• _What you will do_: Where does the word "cubic" show up in the records? Copy every line that holds it.

• _Data_:
{"formula": "tetragonal RbAgC2 (rubidium silver carbide)", "sg": "P4/mmm", "xc": "DD-r2SCANH", "computed band gap [eV]": 4.87}
{"formula": "tetragonal intermetallic Mo4WRu3", "sg": "P4/mmm", "xc": "hybrid DFT (HSE06)", "computed band gap [eV]": 0.00}
{"formula": "TaWSe3S", "sg": "Pm", "case": "-1.5% biaxial strain in the (001) plane", "xc": "HSE06+D3(BJ)", "computed band gap [eV]": 0.00}
{"formula": "cubic Sr2ZrPdO6 (strontium zirconium palladium oxide)", "sg": "Fm-3m", "xc": "hybrid DFT (HSE06)", "computed band gap [eV]": 3.20}
{"formula": "tetragonal CuCoPd2As2 (copper cobalt palladium arsenide)", "sg": "P-4m2", "xc": "HISS", "remark": "doubtful: the cell isn't fully relaxed", "computed band gap [eV]": 0.00}
{"formula": "monoclinic Fr2K3I2Br3", "sg": "C2/m", "xc": "DD-PBE0", "computed band gap [eV]": 6.35}
{"formula": "orthorhombic KCuS (potassium copper sulfide)", "sg": "Cmcm", "xc": "WC", "computed band gap [eV]": 1.76}
{"formula": "monoclinic LaAlSe2 (lanthanum aluminum selenide)", "sg": "P2_1", "xc": "hybrid DFT (HSE06)", "computed band gap [eV]": 0.60}
{"formula": "ferroelectric orthorhombic hafnium(IV) oxide", "case": "biaxially strained by -1% in the (100) plane", "xc": "hybrid DFT (HSE06)", "computed band gap [eV]": 6.14, "observed": "unstrained HfO2 (monoclinic, P21/c): band gap 6.0 eV (approximate)"}
{"formula": "magnesium monoxide", "case": "+2% [001] uniaxial strain, lateral dimensions fixed", "xc": "evGW0@r2SCAN", "computed band gap [eV]": 7.91, "observed": "unstrained MgO (Fm-3m): band gap 7.7 eV (approximate)"}
{"formula": "orthorhombic copper germanium selenide", "sg": "Imm2", "case": "in the Cu2GeS3 lattice", "xc": "WC", "computed band gap [eV]": 0.00, "observed": "unstrained Cu2GeSe3 (diamond type): band gap 0.8 eV"}
{"formula": "AlBN2", "sg": "P-4m2", "xc": "DD-r2SCANH", "computed band gap [eV]": 5.18}
{"formula": "Cu3Co", "sg": "Pmmm", "xc": "rVV10", "computed band gap [eV]": 0.00}
{"formula": "tetragonal CuAgCdSnS4", "sg": "I-4", "xc": "GAM", "computed band gap [eV]": 0.40}
{"formula": "cubic magnesium fluorotitanate", "sg": "Fm-3m", "xc": "hybrid DFT (HSE06)", "computed band gap [eV]": 6.94}
{"formula": "cubic tetranickel nitride", "sg": "Pm-3m", "xc": "DFT (LDA)", "computed band gap [eV]": 0.00}
{"formula": "trigonal Hf2NbTe6 (hafnium niobium telluride)", "sg": "P-31m", "xc": "HISS", "computed band gap [eV]": 0.00}
{"formula": "half-Heusler LuNiSb", "sg": "F-43m", "case": "pressure: 2 GPa", "xc": "DFT (LDA)", "computed band gap [eV]": 0.23}
{"formula": "cubic intermetallic LiYAuGa", "sg": "F-43m", "xc": "MS2", "computed band gap [eV]": 0.25}
{"formula": "tetragonal intermetallic FePt2Cu", "sg": "P4/mmm", "xc": "hybrid DFT (HSE06)", "computed band gap [eV]": 0.00}
{"formula": "rock-salt hafnium(III) nitride", "sg": "Fm-3m", "xc": "hybrid DFT (HSE06)", "computed band gap [eV]": 0.00, "observed": "band gap 0 eV (a metal, no gap)"}
{"formula": "monoclinic Sn5Ge3Si2", "sg": "Cm", "xc": "hybrid DFT (HSE06)", "computed band gap [eV]": 0.42}
{"formula": "trigonal Ga2AlBAs4", "sg": "P3m1", "xc": "TPSSh", "computed band gap [eV]": 0.53}
{"formula": "hexagonal MoVTe4 (molybdenum vanadium telluride)", "sg": "P-6m2", "case": "-3% uniaxial strain parallel to [1-100]", "xc": "optB88-vdW", "computed band gap [eV]": 0.00}
{"formula": "NaYSe2", "sg": "R-3m", "case": "on the lattice of NaInSe2", "xc": "DFT-PBEsol", "computed band gap [eV]": 1.44}
{"formula": "In3GaP3Sb", "sg": "R3m", "case": "on the lattice of In3GaAs3Sb", "xc": "hybrid DFT (HSE06)", "computed band gap [eV]": 0.25}
{"formula": "stannite Cu2MnSnS4", "sg": "I-42m", "case": "+0.5% biaxial strain in the (110) plane", "xc": "PBEsol+DMFT", "computed band gap [eV]": 0.61, "observed": "unstrained Cu2MnSnS4 (stannite, I-42m): band gap 1.59 eV (direct)"}
{"formula": "tetragonal In3BN2P2", "sg": "P-4m2", "case": "biaxially strained by +0.75% in the (001) plane", "xc": "hybrid DFT (HSE06)", "computed band gap [eV]": 0.00}
{"formula": "monoclinic intermetallic Cu3Au2Sn", "sg": "C2/m", "case": "biaxially strained by -3% in the (010) plane", "xc": "WC", "computed band gap [eV]": 0.00}
{"formula": "Al2In2PAsSb2", "sg": "Fmm2", "case": "+2% uniaxial strain along [100], other dimensions held", "xc": "hybrid DFT (HSE06)", "computed band gap [eV]": 0.91}
{"formula": "tetragonal NaBaZr2O6 (sodium barium zirconium oxide)", "sg": "P4/mmm", "xc": "BEEF-vdW", "computed band gap [eV]": 0.00}
{"formula": "trigonal MgCd2As2 (magnesium cadmium arsenide)", "sg": "P-3m1", "xc": "sX-LDA", "computed band gap [eV]": 0.20}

• _Expected answer_:
{"formula": "cubic Sr2ZrPdO6 (strontium zirconium palladium oxide)", "sg": "Fm-3m", "xc": "hybrid DFT (HSE06)", "computed band gap [eV]": 3.20}
{"formula": "cubic magnesium fluorotitanate", "sg": "Fm-3m", "xc": "hybrid DFT (HSE06)", "computed band gap [eV]": 6.94}
{"formula": "cubic tetranickel nitride", "sg": "Pm-3m", "xc": "DFT (LDA)", "computed band gap [eV]": 0.00}
{"formula": "cubic intermetallic LiYAuGa", "sg": "F-43m", "xc": "MS2", "computed band gap [eV]": 0.25}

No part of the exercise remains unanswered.